-- Problem to work on --
Copy out exactly the lines from the start of the data to the line containing "When C13H14OS in". Include both.

Provided records Start Marker

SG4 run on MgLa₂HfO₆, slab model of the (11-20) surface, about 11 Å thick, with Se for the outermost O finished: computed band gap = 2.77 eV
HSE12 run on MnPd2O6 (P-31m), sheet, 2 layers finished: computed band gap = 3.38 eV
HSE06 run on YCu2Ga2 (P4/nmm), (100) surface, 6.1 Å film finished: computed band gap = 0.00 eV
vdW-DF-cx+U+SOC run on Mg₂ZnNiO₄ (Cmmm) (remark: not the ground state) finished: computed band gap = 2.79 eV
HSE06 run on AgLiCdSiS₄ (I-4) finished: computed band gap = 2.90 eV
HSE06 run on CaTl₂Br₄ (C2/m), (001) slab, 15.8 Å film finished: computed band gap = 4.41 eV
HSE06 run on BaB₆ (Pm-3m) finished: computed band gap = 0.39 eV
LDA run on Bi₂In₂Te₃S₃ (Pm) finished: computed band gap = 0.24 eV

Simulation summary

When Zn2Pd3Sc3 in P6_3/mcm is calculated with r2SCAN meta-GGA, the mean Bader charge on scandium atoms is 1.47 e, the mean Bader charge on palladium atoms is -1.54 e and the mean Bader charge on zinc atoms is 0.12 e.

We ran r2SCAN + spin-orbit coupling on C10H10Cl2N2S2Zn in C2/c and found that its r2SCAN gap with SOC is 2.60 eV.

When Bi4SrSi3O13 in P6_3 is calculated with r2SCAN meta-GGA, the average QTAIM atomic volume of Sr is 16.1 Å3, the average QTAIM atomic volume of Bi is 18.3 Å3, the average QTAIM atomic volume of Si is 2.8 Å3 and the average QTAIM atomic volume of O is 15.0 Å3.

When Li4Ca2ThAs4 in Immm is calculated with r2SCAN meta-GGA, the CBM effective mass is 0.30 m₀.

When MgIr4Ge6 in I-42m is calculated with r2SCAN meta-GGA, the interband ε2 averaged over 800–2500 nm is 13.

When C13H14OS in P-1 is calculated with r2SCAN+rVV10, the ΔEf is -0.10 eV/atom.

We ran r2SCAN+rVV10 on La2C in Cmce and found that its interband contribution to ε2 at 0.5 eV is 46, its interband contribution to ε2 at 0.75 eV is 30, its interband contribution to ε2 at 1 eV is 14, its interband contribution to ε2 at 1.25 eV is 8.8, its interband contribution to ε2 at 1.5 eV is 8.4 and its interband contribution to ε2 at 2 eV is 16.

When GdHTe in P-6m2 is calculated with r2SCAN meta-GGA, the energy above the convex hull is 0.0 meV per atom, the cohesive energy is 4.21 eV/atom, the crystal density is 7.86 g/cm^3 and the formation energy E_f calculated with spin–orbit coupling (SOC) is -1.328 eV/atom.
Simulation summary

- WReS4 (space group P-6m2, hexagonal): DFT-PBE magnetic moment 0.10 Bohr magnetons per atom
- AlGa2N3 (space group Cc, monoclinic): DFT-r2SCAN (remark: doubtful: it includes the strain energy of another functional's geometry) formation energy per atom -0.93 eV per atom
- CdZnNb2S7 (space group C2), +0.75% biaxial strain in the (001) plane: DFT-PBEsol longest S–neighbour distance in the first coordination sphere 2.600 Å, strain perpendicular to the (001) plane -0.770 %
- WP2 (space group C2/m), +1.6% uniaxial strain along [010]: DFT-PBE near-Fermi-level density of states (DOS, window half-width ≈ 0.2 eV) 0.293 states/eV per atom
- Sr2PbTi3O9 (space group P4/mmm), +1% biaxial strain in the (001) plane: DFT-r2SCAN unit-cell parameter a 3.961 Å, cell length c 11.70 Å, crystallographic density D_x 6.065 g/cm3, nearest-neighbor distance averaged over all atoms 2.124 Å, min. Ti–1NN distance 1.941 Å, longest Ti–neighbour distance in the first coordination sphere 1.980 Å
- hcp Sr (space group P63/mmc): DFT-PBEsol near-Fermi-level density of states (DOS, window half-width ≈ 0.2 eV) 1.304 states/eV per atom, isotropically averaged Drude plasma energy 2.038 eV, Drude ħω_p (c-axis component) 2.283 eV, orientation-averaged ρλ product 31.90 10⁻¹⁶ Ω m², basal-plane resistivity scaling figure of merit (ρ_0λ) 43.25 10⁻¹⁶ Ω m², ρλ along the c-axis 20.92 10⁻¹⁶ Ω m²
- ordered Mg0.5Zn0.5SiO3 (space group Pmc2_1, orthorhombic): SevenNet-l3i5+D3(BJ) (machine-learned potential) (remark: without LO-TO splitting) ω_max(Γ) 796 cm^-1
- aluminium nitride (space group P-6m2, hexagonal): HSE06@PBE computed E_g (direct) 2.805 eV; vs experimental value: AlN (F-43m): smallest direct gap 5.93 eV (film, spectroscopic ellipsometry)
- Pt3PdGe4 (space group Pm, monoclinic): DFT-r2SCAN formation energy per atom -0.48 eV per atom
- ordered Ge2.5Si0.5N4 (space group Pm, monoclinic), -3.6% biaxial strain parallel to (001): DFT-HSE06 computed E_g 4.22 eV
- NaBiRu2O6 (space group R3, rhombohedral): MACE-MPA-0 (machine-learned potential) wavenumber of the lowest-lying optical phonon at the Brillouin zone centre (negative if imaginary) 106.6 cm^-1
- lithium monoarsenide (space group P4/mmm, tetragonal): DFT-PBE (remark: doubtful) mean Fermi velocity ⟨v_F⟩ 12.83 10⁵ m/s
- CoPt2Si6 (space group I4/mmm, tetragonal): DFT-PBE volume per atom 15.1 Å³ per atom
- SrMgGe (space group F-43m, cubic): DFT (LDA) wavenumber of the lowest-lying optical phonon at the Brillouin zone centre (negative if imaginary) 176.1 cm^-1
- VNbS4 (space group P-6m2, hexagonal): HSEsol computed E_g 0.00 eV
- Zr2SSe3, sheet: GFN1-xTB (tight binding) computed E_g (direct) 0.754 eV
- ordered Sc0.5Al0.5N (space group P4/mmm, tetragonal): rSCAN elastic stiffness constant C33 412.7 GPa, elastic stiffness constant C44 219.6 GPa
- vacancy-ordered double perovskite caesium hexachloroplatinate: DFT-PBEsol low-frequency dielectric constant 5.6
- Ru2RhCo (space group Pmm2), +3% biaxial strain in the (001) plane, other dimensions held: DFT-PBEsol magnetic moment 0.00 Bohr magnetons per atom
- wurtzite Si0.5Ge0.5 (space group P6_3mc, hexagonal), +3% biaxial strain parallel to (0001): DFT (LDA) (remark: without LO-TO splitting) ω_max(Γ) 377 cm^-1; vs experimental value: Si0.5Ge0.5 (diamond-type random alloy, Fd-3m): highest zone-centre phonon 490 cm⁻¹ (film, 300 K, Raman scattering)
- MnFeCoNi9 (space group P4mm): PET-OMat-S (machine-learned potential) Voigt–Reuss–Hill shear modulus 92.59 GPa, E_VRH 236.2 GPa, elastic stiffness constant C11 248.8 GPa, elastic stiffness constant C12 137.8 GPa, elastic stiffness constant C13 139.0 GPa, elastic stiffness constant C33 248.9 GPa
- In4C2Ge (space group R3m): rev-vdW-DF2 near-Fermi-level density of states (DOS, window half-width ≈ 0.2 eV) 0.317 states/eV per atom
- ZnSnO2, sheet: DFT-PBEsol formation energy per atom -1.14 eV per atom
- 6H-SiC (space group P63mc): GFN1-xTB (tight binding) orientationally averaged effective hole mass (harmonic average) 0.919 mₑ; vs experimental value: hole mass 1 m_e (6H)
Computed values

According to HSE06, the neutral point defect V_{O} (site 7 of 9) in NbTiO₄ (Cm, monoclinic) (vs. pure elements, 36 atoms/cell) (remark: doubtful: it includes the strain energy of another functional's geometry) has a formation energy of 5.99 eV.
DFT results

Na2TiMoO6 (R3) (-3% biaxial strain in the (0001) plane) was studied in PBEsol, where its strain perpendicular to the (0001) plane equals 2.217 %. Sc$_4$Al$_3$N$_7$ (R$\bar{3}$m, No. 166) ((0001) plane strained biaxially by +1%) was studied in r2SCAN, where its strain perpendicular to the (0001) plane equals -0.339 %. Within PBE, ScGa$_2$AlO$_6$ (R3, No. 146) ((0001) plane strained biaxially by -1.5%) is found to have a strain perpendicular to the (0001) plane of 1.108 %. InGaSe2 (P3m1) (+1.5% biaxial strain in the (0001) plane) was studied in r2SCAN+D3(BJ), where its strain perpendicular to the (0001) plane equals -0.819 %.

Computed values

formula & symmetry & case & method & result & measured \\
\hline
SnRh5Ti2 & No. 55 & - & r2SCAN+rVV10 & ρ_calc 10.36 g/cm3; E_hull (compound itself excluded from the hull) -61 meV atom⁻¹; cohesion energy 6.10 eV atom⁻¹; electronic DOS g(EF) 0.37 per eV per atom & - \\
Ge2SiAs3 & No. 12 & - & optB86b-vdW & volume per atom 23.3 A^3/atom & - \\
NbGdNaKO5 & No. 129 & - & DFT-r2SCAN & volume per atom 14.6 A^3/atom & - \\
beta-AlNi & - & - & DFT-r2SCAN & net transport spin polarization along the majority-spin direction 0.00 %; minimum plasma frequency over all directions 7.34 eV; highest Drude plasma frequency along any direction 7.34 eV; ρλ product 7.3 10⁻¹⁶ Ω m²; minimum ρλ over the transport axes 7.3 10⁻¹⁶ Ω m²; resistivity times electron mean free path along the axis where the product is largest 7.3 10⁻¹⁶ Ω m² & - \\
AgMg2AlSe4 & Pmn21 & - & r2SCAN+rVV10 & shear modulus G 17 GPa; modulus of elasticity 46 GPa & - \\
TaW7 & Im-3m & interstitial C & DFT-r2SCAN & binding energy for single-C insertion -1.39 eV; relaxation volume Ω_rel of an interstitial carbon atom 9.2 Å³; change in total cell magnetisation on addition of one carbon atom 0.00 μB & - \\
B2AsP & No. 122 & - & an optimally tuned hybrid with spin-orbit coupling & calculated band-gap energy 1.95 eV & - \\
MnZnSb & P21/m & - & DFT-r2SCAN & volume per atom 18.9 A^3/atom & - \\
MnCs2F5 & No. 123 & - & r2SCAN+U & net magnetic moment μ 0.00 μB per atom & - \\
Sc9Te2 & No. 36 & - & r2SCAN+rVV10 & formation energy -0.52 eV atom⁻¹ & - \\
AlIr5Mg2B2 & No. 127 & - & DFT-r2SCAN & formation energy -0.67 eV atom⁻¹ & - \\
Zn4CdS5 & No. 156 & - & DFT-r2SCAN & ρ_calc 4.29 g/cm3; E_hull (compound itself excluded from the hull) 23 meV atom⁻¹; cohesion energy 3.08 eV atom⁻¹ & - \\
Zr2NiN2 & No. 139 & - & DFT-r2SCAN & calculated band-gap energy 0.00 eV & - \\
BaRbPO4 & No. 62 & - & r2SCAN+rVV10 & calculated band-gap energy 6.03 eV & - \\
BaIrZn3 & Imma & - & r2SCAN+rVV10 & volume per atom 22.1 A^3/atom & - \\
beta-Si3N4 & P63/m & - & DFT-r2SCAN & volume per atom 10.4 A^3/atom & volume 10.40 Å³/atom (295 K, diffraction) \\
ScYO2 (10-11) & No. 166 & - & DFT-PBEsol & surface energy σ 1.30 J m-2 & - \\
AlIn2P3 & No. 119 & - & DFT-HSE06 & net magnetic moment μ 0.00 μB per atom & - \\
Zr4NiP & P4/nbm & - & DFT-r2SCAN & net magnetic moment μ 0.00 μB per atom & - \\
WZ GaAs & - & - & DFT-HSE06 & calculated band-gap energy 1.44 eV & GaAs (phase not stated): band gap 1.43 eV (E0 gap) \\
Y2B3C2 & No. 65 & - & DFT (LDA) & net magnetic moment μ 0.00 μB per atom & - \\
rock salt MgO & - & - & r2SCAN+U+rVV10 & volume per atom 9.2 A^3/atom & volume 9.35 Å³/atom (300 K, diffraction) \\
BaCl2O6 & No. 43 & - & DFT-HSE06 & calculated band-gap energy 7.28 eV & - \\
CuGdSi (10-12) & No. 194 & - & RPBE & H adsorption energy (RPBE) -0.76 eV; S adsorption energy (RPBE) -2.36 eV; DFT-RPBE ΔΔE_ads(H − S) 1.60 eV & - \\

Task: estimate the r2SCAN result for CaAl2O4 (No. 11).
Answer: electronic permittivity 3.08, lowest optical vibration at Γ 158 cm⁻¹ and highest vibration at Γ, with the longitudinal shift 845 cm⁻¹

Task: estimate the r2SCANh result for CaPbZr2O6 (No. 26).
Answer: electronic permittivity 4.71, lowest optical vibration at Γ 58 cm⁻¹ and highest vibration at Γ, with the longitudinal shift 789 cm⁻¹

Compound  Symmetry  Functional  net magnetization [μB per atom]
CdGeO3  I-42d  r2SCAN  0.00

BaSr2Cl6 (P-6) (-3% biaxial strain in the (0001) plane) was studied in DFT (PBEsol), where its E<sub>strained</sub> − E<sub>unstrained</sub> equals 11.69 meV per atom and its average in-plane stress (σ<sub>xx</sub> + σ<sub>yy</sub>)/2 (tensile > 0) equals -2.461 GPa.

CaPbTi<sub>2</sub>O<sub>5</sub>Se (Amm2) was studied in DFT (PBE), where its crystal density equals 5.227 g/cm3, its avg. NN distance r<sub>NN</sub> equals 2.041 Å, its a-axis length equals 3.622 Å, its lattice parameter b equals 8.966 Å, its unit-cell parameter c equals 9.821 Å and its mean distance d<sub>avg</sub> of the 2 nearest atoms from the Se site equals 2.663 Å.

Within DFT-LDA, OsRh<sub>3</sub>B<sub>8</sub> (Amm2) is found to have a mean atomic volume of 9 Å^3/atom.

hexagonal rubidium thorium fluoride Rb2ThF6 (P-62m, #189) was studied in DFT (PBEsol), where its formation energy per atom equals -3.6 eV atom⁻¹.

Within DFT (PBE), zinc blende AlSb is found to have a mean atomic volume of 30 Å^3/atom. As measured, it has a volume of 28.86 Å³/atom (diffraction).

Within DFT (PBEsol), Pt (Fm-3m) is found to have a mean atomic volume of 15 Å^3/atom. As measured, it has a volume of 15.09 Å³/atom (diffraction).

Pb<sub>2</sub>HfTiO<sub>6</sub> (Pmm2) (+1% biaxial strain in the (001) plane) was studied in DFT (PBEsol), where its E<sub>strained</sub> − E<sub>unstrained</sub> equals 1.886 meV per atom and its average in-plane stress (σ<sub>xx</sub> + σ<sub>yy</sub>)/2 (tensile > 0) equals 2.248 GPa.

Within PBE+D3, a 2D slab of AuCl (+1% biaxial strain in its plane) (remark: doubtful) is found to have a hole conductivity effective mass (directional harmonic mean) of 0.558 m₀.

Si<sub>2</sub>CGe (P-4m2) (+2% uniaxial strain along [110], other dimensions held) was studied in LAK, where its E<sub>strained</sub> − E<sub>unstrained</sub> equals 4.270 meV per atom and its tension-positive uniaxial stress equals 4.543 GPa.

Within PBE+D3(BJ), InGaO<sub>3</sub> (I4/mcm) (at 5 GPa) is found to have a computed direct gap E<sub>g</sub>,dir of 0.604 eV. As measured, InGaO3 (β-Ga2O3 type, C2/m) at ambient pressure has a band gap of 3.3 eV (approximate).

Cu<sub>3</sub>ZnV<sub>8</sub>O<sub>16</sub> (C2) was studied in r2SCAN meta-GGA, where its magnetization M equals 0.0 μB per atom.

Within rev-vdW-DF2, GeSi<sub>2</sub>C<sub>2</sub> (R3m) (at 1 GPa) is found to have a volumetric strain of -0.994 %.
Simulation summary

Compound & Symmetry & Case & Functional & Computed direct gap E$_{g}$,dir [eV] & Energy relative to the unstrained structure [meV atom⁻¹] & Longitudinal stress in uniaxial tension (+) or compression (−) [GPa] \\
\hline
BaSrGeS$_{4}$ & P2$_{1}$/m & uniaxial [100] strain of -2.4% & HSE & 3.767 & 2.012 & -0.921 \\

Provided records End Marker

-- Exercise solution --
SG4 run on MgLa₂HfO₆, slab model of the (11-20) surface, about 11 Å thick, with Se for the outermost O finished: computed band gap = 2.77 eV
HSE12 run on MnPd2O6 (P-31m), sheet, 2 layers finished: computed band gap = 3.38 eV
HSE06 run on YCu2Ga2 (P4/nmm), (100) surface, 6.1 Å film finished: computed band gap = 0.00 eV
vdW-DF-cx+U+SOC run on Mg₂ZnNiO₄ (Cmmm) (remark: not the ground state) finished: computed band gap = 2.79 eV
HSE06 run on AgLiCdSiS₄ (I-4) finished: computed band gap = 2.90 eV
HSE06 run on CaTl₂Br₄ (C2/m), (001) slab, 15.8 Å film finished: computed band gap = 4.41 eV
HSE06 run on BaB₆ (Pm-3m) finished: computed band gap = 0.39 eV
LDA run on Bi₂In₂Te₃S₃ (Pm) finished: computed band gap = 0.24 eV

Simulation summary

When Zn2Pd3Sc3 in P6_3/mcm is calculated with r2SCAN meta-GGA, the mean Bader charge on scandium atoms is 1.47 e, the mean Bader charge on palladium atoms is -1.54 e and the mean Bader charge on zinc atoms is 0.12 e.

We ran r2SCAN + spin-orbit coupling on C10H10Cl2N2S2Zn in C2/c and found that its r2SCAN gap with SOC is 2.60 eV.

When Bi4SrSi3O13 in P6_3 is calculated with r2SCAN meta-GGA, the average QTAIM atomic volume of Sr is 16.1 Å3, the average QTAIM atomic volume of Bi is 18.3 Å3, the average QTAIM atomic volume of Si is 2.8 Å3 and the average QTAIM atomic volume of O is 15.0 Å3.

When Li4Ca2ThAs4 in Immm is calculated with r2SCAN meta-GGA, the CBM effective mass is 0.30 m₀.

When MgIr4Ge6 in I-42m is calculated with r2SCAN meta-GGA, the interband ε2 averaged over 800–2500 nm is 13.

When C13H14OS in P-1 is calculated with r2SCAN+rVV10, the ΔEf is -0.10 eV/atom.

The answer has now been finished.